Saturday, January 7, 2012

Foreign Keys in MySQL - InnoDB supports foreign key constraints

Here is a simple example that relates parent and child tables through a single-column foreign key:
CREATE TABLE parent (id INT NOT NULL,
                     PRIMARY KEY (id)
) ENGINE=INNODB;

CREATE TABLE child (id INT, parent_id INT,
                    INDEX par_ind (parent_id),
                    FOREIGN KEY (parent_id) REFERENCES parent(id)
                      ON DELETE CASCADE
) ENGINE=INNODB;

A more complex example in which a product_order table has foreign keys for two other tables. One foreign key references a two-column index in the product table.

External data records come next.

According to DFT (PBEsol), Lu3Y3MoAs2 (lutetium yttrium molybdenum arsenide) [P-62m, No. 189] has a net magnetic moment of 0.00 μB/atom.
According to DFT (r2SCAN), the W-Pd compound W2Pd [C2/m, No. 12] has a net magnetic moment of 0.00 μB/atom.
At the DFT (r2SCAN) level, the Lu-Rh-Cd compound LuRh2Cd2 [I4/mmm, No. 139] shows a net magnetic moment of 0.00 μB/atom.
According to DFT (r2SCAN), ScZr23N32 (scandium zirconium nitride) [Pm, No. 6] has a net magnetic moment of 0.00 μB/atom.
At the DFT (r2SCAN) level, WTi4C4N [C2/m, No. 12] shows a net magnetic moment of 0.00 μB/atom.
According to r2SCAN+rVV10, the Cs-Pt-Ga compound CsPt3Ga4 [P4/mmm, No. 123] has a net magnetic moment of 0.00 μB/atom.
According to DFT (r2SCAN), the Fe-Al compound Fe6Al7 [R-3m, No. 166] has a net magnetic moment of 0.00 μB/atom.
At the DFT (r2SCAN) level, Th2CTe [R-3m] shows a net magnetic moment of 0.00 μB/atom.
At the r2SCAN+rVV10 level, LiNiCuZnSb2 [I212121] shows a net magnetic moment of 0.00 μB/atom.
At the r2SCAN+rVV10 level, aluminum telluride [Cc, No. 9] shows a net magnetic moment of 0.00 μB/atom.
At the r2SCAN+rVV10 level, CdZnMn2Te4 (cadmium zinc manganese telluride) [I-42m, No. 121] shows a net magnetic moment of 0.00 μB/atom.
According to r2SCAN+rVV10, NiRuTe4 [P21/c] has a net magnetic moment of 0.00 μB/atom.
According to DFT-LDA, Mo5N6 [P63/mcm] has a net magnetic moment of 0.00 μB/atom.
According to DFT (r2SCAN), Pd16AlBi7 [I4mm] has a net magnetic moment of 0.00 μB/atom.
At the DFT (r2SCAN) level, BaCaPd4Si4 (barium calcium palladium silicide) [C2, No. 5] shows a net magnetic moment of 0.00 μB/atom.
According to DFT (r2SCAN), NaBaSb (sodium barium antimonide) [P-62m, No. 189] has a net magnetic moment of 0.00 μB/atom.
According to DFT (r2SCAN), Ca2CoAlCr2O8 [P21/c] has a net magnetic moment of 0.00 μB/atom.
At the r2SCAN+D4 level, As12SeS8 [P-1, No. 2] shows a net magnetic moment of 0.00 μB/atom.
At the DFT (r2SCAN) level, Mg6V11TcO36 [Cm] (remark: the magnetic order is undecided) shows a net magnetic moment of 0.04 μB/atom.
At the r2SCAN+rVV10 level, full-Heusler GaTaFe2 shows a net magnetic moment of 0.00 μB/atom.
According to DFT (r2SCAN), MgSnI4 (magnesium tin iodide) [P-3m1, No. 164] has a net magnetic moment of 0.00 μB/atom.
According to HSEsol, CuIn5S8 [R-3m] has a net magnetic moment of 0.00 μB/atom.
At the r2SCAN+rVV10 level, AcSCl [Pnma, No. 62] shows a net magnetic moment of 0.00 μB/atom.
At the DFT (r2SCAN) level, TlBa3F9 (thallium barium fluoride) [R-3m, No. 166] shows a net magnetic moment of 0.00 μB/atom.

The other references a single-column index in the customertable:
CREATE TABLE product (category INT NOT NULL, id INT NOT NULL,
                      price DECIMAL,
                      PRIMARY KEY(category, id)) ENGINE=INNODB;
 
CREATE TABLE customer (id INT NOT NULL,
                       PRIMARY KEY (id)) ENGINE=INNODB;
 
CREATE TABLE product_order (no INT NOT NULL AUTO_INCREMENT,
                            product_category INT NOT NULL,
                            product_id INT NOT NULL,
                            customer_id INT NOT NULL,
                            PRIMARY KEY(no),
                            INDEX (product_category, product_id),
                            FOREIGN KEY (product_category, product_id)
                              REFERENCES product(category, id)
                              ON UPDATE CASCADE ON DELETE RESTRICT,
                            INDEX (customer_id),
                            FOREIGN KEY (customer_id)
                              REFERENCES customer(id)) ENGINE=INNODB;

InnoDB enables you to add a new foreign key constraint to a table by using ALTER TABLE:
ALTER TABLE tbl_name
    ADD [CONSTRAINT [symbol]] FOREIGN KEY
    [index_name] (index_col_name, ...)
    REFERENCES tbl_name (index_col_name,...)
    [ON DELETE reference_option]
    [ON UPDATE reference_option]

The foreign key can be self referential (referring to the same table). When you add a foreign key constraint to a table using ALTER TABLE, remember to create the required indexes first.

 
Foreign Keys and ALTER TABLE
InnoDB supports the use of ALTER TABLE to drop foreign keys:
ALTER TABLE tbl_name DROP FOREIGN KEY fk_symbol;
 
Identify Foreign Key Creation Failure
If MySQL reports an error number 1005 from a CREATE TABLE statement, and the error message refers to error 150, table creation failed because a foreign key constraint was not correctly formed.